Physicists from the University of Toronto say they have taken a step toward making a logic gate using single photons, something they suggest could be an essential building block of quantum computers.
While photons are said to have many advantages in quantum computing, the challenge is to get them to interact. "We've seen the effect of a single particle of light on another optical beam," said Aephraim Steinberg, a researcher at the University of Toronto's Centre for Quantum Information and Quantum Computing. "Normally, light beams pass through each other with no effect at all. To build technologies like optical quantum computers, you want your beams to talk to one another. That's never been done before using a single photon."
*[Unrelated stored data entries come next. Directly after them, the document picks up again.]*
Relaxed structures: Ga2PAs

In Ga2PAs, one As atom in 6 (site 1 of 3) was replaced by Si, S or Ge. All runs used one cell of 24 atoms, in which the atoms and the lattice relaxed.

Si substituting for As (site 1 of 3) in Ga2PAs (Pm), 1 in 6, relaxed in r2SCAN:
24
Lattice="6.8358 3.8897 0.0181 -6.8358 3.8897 -0.0181 0.0255 3.8897 9.6558" pbc="T T T"
Ga -3.349 1.945 0.003
Ga -3.356 5.835 0.059
As 1.129 1.945 0.774
P -2.25 3.886 0.842
As 1.145 5.835 0.78
P 4.586 3.893 0.86
Ga 1.09 1.945 3.21
Ga -2.21 3.897 3.21
Ga 1.08 5.835 3.204
Ga -2.21 7.772 3.21
As 2.298 3.896 4.04
P -1.117 5.835 4.034
P 5.711 5.835 4.044
As 2.298 7.773 4.04
Ga -1.139 5.835 6.403
Ga -1.087 9.724 6.4
Ga -4.596 7.719 6.459
Ga 2.24 7.84 6.477
P -0.007 3.899 7.21
P -0.007 7.77 7.21
Si -3.353 5.835 7.29
As 3.45 5.835 7.284
Ga -0.032 7.789 9.586
Ga 6.804 7.77 9.604

Si substituting for As (site 1 of 3) in Ga2PAs (Pm), 1 in 6, relaxed in PBEsol:
24
Lattice="6.8236 3.8797 0.0179 -6.8236 3.8797 -0.0179 0.0252 3.8797 9.6367" pbc="T T T"
Ga -3.339 1.94 0.006
Ga -3.348 5.819 0.059
As 1.127 1.94 0.769
P -2.245 3.876 0.842
As 1.146 5.819 0.774
P 4.579 3.884 0.86
Ga 1.087 1.94 3.203
Ga -2.204 3.887 3.204
Ga 1.075 5.819 3.195
Ga -2.204 7.752 3.204
As 2.296 3.887 4.035
P -1.115 5.819 4.027
P 5.701 5.819 4.036
As 2.296 7.752 4.035
Ga -1.137 5.819 6.388
Ga -1.087 9.699 6.386
Ga -4.59 7.696 6.451
Ga 2.234 7.823 6.469
P -0.01 3.89 7.194
P -0.01 7.749 7.194
Si -3.345 5.819 7.278
As 3.441 5.819 7.269
Ga 6.788 7.75 9.58
Ga -0.036 7.769 9.562

S substituting for As (site 1 of 3) in Ga2PAs (Pm), 1 in 6, relaxed in r2SCAN:
24
Lattice="6.8372 3.9295 -0.0105 -6.8372 3.9295 0.0105 -0.0148 3.9295 9.6064" pbc="T T T"
Ga -3.375 5.894 0.092
Ga 3.462 5.894 0.065
As 1.12 1.965 0.774
P -2.259 3.926 0.806
P 4.578 3.933 0.795
As 1.124 5.894 0.758
Ga 1.073 1.965 3.213
Ga -2.234 3.922 3.191
Ga 1.091 5.894 3.23
Ga -2.234 7.867 3.191
As 2.286 3.915 4.016
P -1.153 5.894 3.988
P 5.689 5.894 3.983
As 2.286 7.873 4.016
Ga -1.064 5.894 6.342
Ga 5.72 5.894 6.345
Ga 2.209 3.951 6.448
Ga 2.209 7.838 6.448
P -0.038 3.922 7.176
As 3.44 5.894 7.249
P -0.038 7.867 7.176
S -3.403 5.894 7.25
Ga -0.07 7.855 9.544
Ga 6.768 7.863 9.534

S substituting for As (site 1 of 3) in Ga2PAs (Pm), 1 in 6, relaxed in PBEsol:
24
Lattice="6.8236 3.9226 -0.0076 -6.8236 3.9226 0.0076 -0.0107 3.9226 9.587" pbc="T T T"
Ga -3.367 5.884 0.097
Ga 3.457 5.884 0.062
As 1.115 1.961 0.77
P -2.254 3.919 0.803
P 4.569 3.926 0.796
As 1.121 5.884 0.761
Ga 1.068 1.961 3.205
Ga -2.226 3.914 3.181
Ga 1.091 5.884 3.229
Ga -2.226 7.854 3.181
As 2.285 3.906 4.007
P -1.152 5.884 3.976
P 5.676 5.884 3.977
As 2.285 7.862 4.007
Ga -1.062 5.884 6.328
Ga 5.711 5.884 6.332
Ga 2.211 3.939 6.438
Ga 2.211 7.829 6.438
P -0.037 3.913 7.161
S -3.389 5.884 7.231
As 3.438 5.884 7.241
P -0.037 7.855 7.161
Ga -0.067 7.843 9.524
Ga 6.757 7.848 9.517

Ge substituting for As (site 1 of 3) in Ga2PAs (Pm), 1 in 6, relaxed in r2SCAN:
24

In their work, the researchers shot one photon at rubidium atoms cooled almost to absolute zero. The photon became 'entangled' with the atoms, which then affected the way in which the rubidium interacted with a separate optical beam. Because the photon changes the atoms' refractive index, there is a small, but measurable, 'phase shift' in the beam.
This process, says the team, could be used as an all optical quantum logic gate, allowing for inputs, information processing and outputs.
"Quantum logic gates are the most obvious application of this advance," said Steinberg. "But being able to see these interactions is the starting page of an entirely new field of optics. Most of what light does is so well understood that you wouldn't think of it as a field of modern research. But two big exceptions are 'what happens when you deal with light one particle at a time?' and 'what happens when there are media like our cold atoms that allow different light beams to interact with each other?'"
Both questions have been studied, he saids, but never together until now.